▶ Work item
Copy the data below. Keep every line exactly as it is.

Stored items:
·····
Computed values

[PBEsol+SOC] orthorhombic Ta3Au (Cmmm), under an applied pressure of 8 GPa: electronic density of states near the Fermi level (within about 0.2 eV) = 0.755 states/eV per atom, mean Fermi speed = 4.067 10⁵ m/s
[PET-OMat-S (machine-learned potential)] cubic Ru2NiAl (Fm-3m): average volume per atom = 13.0 A^3/atom
[DFT (PBEsol)] rhombohedral Ti2Co3Al (R-3m): K0 = 196 GPa
[DFT (r2SCAN)] tetragonal Co2TiSi2 (I4/mmm): density = 5.868 g/cm^3, average distance from each atom to its closest neighbor = 2.321 angstrom, cell parameter a = 3.627 angstrom, lattice constant c = 9.549 angstrom, average distance from the Ti site to its 16 nearest neighbors = 2.903 angstrom
[DFT (PBEsol)] tetragonal YCu2O4 (I4_1/a), ε_biax = -1.5% in the (001) plane: electronic density of states near the Fermi level (within about 0.4 eV) = 0.397 states/eV per atom, spin polarization near the Fermi level = 24.51 %, maximum local spin moment = 0.226 Bohr magnetons, E_strain = 4.528 meV atom⁻¹, average of the two in-plane principal stresses (tension taken as positive) = -4.249 GPa
[MACE-MPA-0 (machine-learned potential)] Ba2AuN (Cmcm), -1% biaxial strain in the (001) plane: average volume per atom = 28.3 A^3/atom
[DFT (PBEsol)] D019 WCo3 (P6_3/mmc), ε_biax = +1.6% in the (10-10) plane: electronic density of states near the Fermi level (within about 0.2 eV) = 0.752 states/eV per atom, spin polarization near the Fermi level = -5.46 %, maximum local spin moment = 0.356 Bohr magnetons, average of the two in-plane principal stresses (tension taken as positive) = 8.972 GPa
[DFT-LDA] URh2Si2 (Fmmm), +2.25% biaxial strain in the (110) plane: electronic density of states near the Fermi level (within about 0.4 eV) = 1.614 states/eV per atom, maximum local spin moment = 1.700 Bohr magnetons [measured: unstrained URh2Si2 (ThCr2Si2 type, I4/mmm): ordered moment 1.95 μB (for U)]
[hybrid DFT (HSE06)] tetragonal Mg2Zn3S4Se (I-4m2): computed Eg^dir = 3.595 eV
[rMS-RPBEl] CoNiCu (P3m1): electronic density of states near the Fermi level (within about 0.2 eV) = 0.885 states/eV per atom, mean Fermi speed = 3.469 10⁵ m/s, spin polarization near the Fermi level = -64.44 %, maximum local spin moment = 1.865 Bohr magnetons
[LAK] trigonal Ti3Ru4Ni2Al3 (P-3m1), P-3m1 chemical order, 67% hetero-pairs: electronic density of states near the Fermi level (within about 0.4 eV) = 0.476 states/eV per atom
[DFT (PBEsol)] tetragonal Eu2Zn7Al (P-4m2), uniaxially strained by +1% along [110] (remark: doubtful): electronic density of states near the Fermi level (within about 0.2 eV) = 1.183 states/eV per atom
[PBEsol+SOC] hexagonal BaGe2 (barium digermanide) (P6/mmm): electronic density of states near the Fermi level (within about 0.2 eV) = 0.520 states/eV per atom
[MACE-MPA-0 (machine-learned potential)] tetragonal GdHgAsO (P4/nmm): lowest zone-centre optic mode frequency (negative when imaginary) = 23.63 cm-1
[DFT (r2SCAN)] monoclinic Mo2TaNbAs6 (Cm): cell parameter a = 13.92 angstrom, unit-cell parameter b = 3.308 angstrom, lattice constant c = 10.03 angstrom, density = 8.229 g/cm^3, average distance from each atom to its closest neighbor = 2.526 angstrom, conventional unit cell angle β = 126.9 degrees
[r2SCAN+D3(BJ)] AgCdSbS4 (I-4): computed band-gap energy = 1.47 eV
[HISS+SOC] monoclinic La4IrRh3Au2 (Cm), uniaxially strained by +2.25% along [100]: computed band-gap energy = 0.00 eV
[hybrid DFT (HSE06)] cubic Hf6NiPt (Pm-3): ΔHf = -0.23 eV/atom
[DFT (r2SCAN)] RbNa2Bi (Pmmn): ΔHf = -0.50 eV/atom
[MACE-MPA-0 (machine-learned potential)] Fe5Co6Ga (Cmmm): ΔHf = -0.11 eV/atom
[DFT (r2SCAN)] orthorhombic Ca2PtAu (Amm2), uniaxially strained by +2.4% along [100]: cell parameter a = 4.584 angstrom, unit-cell parameter b = 3.917 angstrom, lattice constant c = 10.69 angstrom, density = 8.166 g/cm^3, average distance from each atom to its closest neighbor = 2.926 angstrom, distance from calcium to the closest atom in its first coordination shell = 3.012 angstrom
[OFR2] orthorhombic Ge7C (Pmm2), ε_biax = +2% in the (010) plane: electronic density of states near the Fermi level (within about 0.2 eV) = 0.069 states/eV per atom
[PET-MAD-S 1.6 (machine-learned potential)] Ta3Al2S6 (R32): C44 = 30.30 GPa, Poisson's ratio νH in the Hill approximation = 0.214, vL (polycrystal) = 4.392 km/s, S-wave velocity of the polycrystalline material = 2.648 km/s, elastic Debye temperature θD = 335.3 K
[DFT-LDA] hexagonal Nb4InSnC2 (P-6m2): computed band-gap energy = 0.00 eV
[DFT (PBEsol)] tetragonal CuCdHgGaSe4 (I-4): average volume per atom = 24.7 A^3/atom
[MACE-MPA-0 (machine-learned potential)] rhombohedral CoPd2Cu4 (R3m) (remark: without LO-TO splitting): highest phonon wavenumber at q = 0 (without LO–TO splitting) = 236 cm-1
[TASK] trigonal HfZr2SiC4 (P3m1), under an applied pressure of 5 GPa (remark: doubtful): hole effective mass (harmonic mean over directions) = 1.031 m_e
[DFT-LDA] C6H18Cr2N12 (R-3), at 2 GPa: computed band-gap energy = 1.10 eV
[DFT (r2SCAN)] tetragonal CaMgSb2 (I4/mmm) (remark: without LO-TO splitting): highest phonon wavenumber at q = 0 (without LO–TO splitting) = 289 cm-1
[DFT-LDA] bcc iron, uud spin arrangement: computed band-gap energy = 0.00 eV [measured: Fe (Im-3m): band gap 0 eV (a metal, no gap)]
[DFT-LDA] C4H12Br4FeAs (F-43m): maximum local spin moment = 3.622 Bohr magnetons
[DFT (PBEsol)] MgHf4TiNi6 (Imm2), -0.5% biaxial strain in the (001) plane: electronic density of states near the Fermi level (within about 0.4 eV) = 0.790 states/eV per atom, E_strain = 0.536 meV atom⁻¹, average of the two in-plane principal stresses (tension taken as positive) = -1.015 GPa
·····
▶ Solved exercise
Computed values

[PBEsol+SOC] orthorhombic Ta3Au (Cmmm), under an applied pressure of 8 GPa: electronic density of states near the Fermi level (within about 0.2 eV) = 0.755 states/eV per atom, mean Fermi speed = 4.067 10⁵ m/s
[PET-OMat-S (machine-learned potential)] cubic Ru2NiAl (Fm-3m): average volume per atom = 13.0 A^3/atom
[DFT (PBEsol)] rhombohedral Ti2Co3Al (R-3m): K0 = 196 GPa
[DFT (r2SCAN)] tetragonal Co2TiSi2 (I4/mmm): density = 5.868 g/cm^3, average distance from each atom to its closest neighbor = 2.321 angstrom, cell parameter a = 3.627 angstrom, lattice constant c = 9.549 angstrom, average distance from the Ti site to its 16 nearest neighbors = 2.903 angstrom
[DFT (PBEsol)] tetragonal YCu2O4 (I4_1/a), ε_biax = -1.5% in the (001) plane: electronic density of states near the Fermi level (within about 0.4 eV) = 0.397 states/eV per atom, spin polarization near the Fermi level = 24.51 %, maximum local spin moment = 0.226 Bohr magnetons, E_strain = 4.528 meV atom⁻¹, average of the two in-plane principal stresses (tension taken as positive) = -4.249 GPa
[MACE-MPA-0 (machine-learned potential)] Ba2AuN (Cmcm), -1% biaxial strain in the (001) plane: average volume per atom = 28.3 A^3/atom
[DFT (PBEsol)] D019 WCo3 (P6_3/mmc), ε_biax = +1.6% in the (10-10) plane: electronic density of states near the Fermi level (within about 0.2 eV) = 0.752 states/eV per atom, spin polarization near the Fermi level = -5.46 %, maximum local spin moment = 0.356 Bohr magnetons, average of the two in-plane principal stresses (tension taken as positive) = 8.972 GPa
[DFT-LDA] URh2Si2 (Fmmm), +2.25% biaxial strain in the (110) plane: electronic density of states near the Fermi level (within about 0.4 eV) = 1.614 states/eV per atom, maximum local spin moment = 1.700 Bohr magnetons [measured: unstrained URh2Si2 (ThCr2Si2 type, I4/mmm): ordered moment 1.95 μB (for U)]
[hybrid DFT (HSE06)] tetragonal Mg2Zn3S4Se (I-4m2): computed Eg^dir = 3.595 eV
[rMS-RPBEl] CoNiCu (P3m1): electronic density of states near the Fermi level (within about 0.2 eV) = 0.885 states/eV per atom, mean Fermi speed = 3.469 10⁵ m/s, spin polarization near the Fermi level = -64.44 %, maximum local spin moment = 1.865 Bohr magnetons
[LAK] trigonal Ti3Ru4Ni2Al3 (P-3m1), P-3m1 chemical order, 67% hetero-pairs: electronic density of states near the Fermi level (within about 0.4 eV) = 0.476 states/eV per atom
[DFT (PBEsol)] tetragonal Eu2Zn7Al (P-4m2), uniaxially strained by +1% along [110] (remark: doubtful): electronic density of states near the Fermi level (within about 0.2 eV) = 1.183 states/eV per atom
[PBEsol+SOC] hexagonal BaGe2 (barium digermanide) (P6/mmm): electronic density of states near the Fermi level (within about 0.2 eV) = 0.520 states/eV per atom
[MACE-MPA-0 (machine-learned potential)] tetragonal GdHgAsO (P4/nmm): lowest zone-centre optic mode frequency (negative when imaginary) = 23.63 cm-1
[DFT (r2SCAN)] monoclinic Mo2TaNbAs6 (Cm): cell parameter a = 13.92 angstrom, unit-cell parameter b = 3.308 angstrom, lattice constant c = 10.03 angstrom, density = 8.229 g/cm^3, average distance from each atom to its closest neighbor = 2.526 angstrom, conventional unit cell angle β = 126.9 degrees
[r2SCAN+D3(BJ)] AgCdSbS4 (I-4): computed band-gap energy = 1.47 eV
[HISS+SOC] monoclinic La4IrRh3Au2 (Cm), uniaxially strained by +2.25% along [100]: computed band-gap energy = 0.00 eV
[hybrid DFT (HSE06)] cubic Hf6NiPt (Pm-3): ΔHf = -0.23 eV/atom
[DFT (r2SCAN)] RbNa2Bi (Pmmn): ΔHf = -0.50 eV/atom
[MACE-MPA-0 (machine-learned potential)] Fe5Co6Ga (Cmmm): ΔHf = -0.11 eV/atom
[DFT (r2SCAN)] orthorhombic Ca2PtAu (Amm2), uniaxially strained by +2.4% along [100]: cell parameter a = 4.584 angstrom, unit-cell parameter b = 3.917 angstrom, lattice constant c = 10.69 angstrom, density = 8.166 g/cm^3, average distance from each atom to its closest neighbor = 2.926 angstrom, distance from calcium to the closest atom in its first coordination shell = 3.012 angstrom
[OFR2] orthorhombic Ge7C (Pmm2), ε_biax = +2% in the (010) plane: electronic density of states near the Fermi level (within about 0.2 eV) = 0.069 states/eV per atom
[PET-MAD-S 1.6 (machine-learned potential)] Ta3Al2S6 (R32): C44 = 30.30 GPa, Poisson's ratio νH in the Hill approximation = 0.214, vL (polycrystal) = 4.392 km/s, S-wave velocity of the polycrystalline material = 2.648 km/s, elastic Debye temperature θD = 335.3 K
[DFT-LDA] hexagonal Nb4InSnC2 (P-6m2): computed band-gap energy = 0.00 eV
[DFT (PBEsol)] tetragonal CuCdHgGaSe4 (I-4): average volume per atom = 24.7 A^3/atom
[MACE-MPA-0 (machine-learned potential)] rhombohedral CoPd2Cu4 (R3m) (remark: without LO-TO splitting): highest phonon wavenumber at q = 0 (without LO–TO splitting) = 236 cm-1
[TASK] trigonal HfZr2SiC4 (P3m1), under an applied pressure of 5 GPa (remark: doubtful): hole effective mass (harmonic mean over directions) = 1.031 m_e
[DFT-LDA] C6H18Cr2N12 (R-3), at 2 GPa: computed band-gap energy = 1.10 eV
[DFT (r2SCAN)] tetragonal CaMgSb2 (I4/mmm) (remark: without LO-TO splitting): highest phonon wavenumber at q = 0 (without LO–TO splitting) = 289 cm-1
[DFT-LDA] bcc iron, uud spin arrangement: computed band-gap energy = 0.00 eV [measured: Fe (Im-3m): band gap 0 eV (a metal, no gap)]
[DFT-LDA] C4H12Br4FeAs (F-43m): maximum local spin moment = 3.622 Bohr magnetons
[DFT (PBEsol)] MgHf4TiNi6 (Imm2), -0.5% biaxial strain in the (001) plane: electronic density of states near the Fermi level (within about 0.4 eV) = 0.790 states/eV per atom, E_strain = 0.536 meV atom⁻¹, average of the two in-plane principal stresses (tension taken as positive) = -1.015 GPa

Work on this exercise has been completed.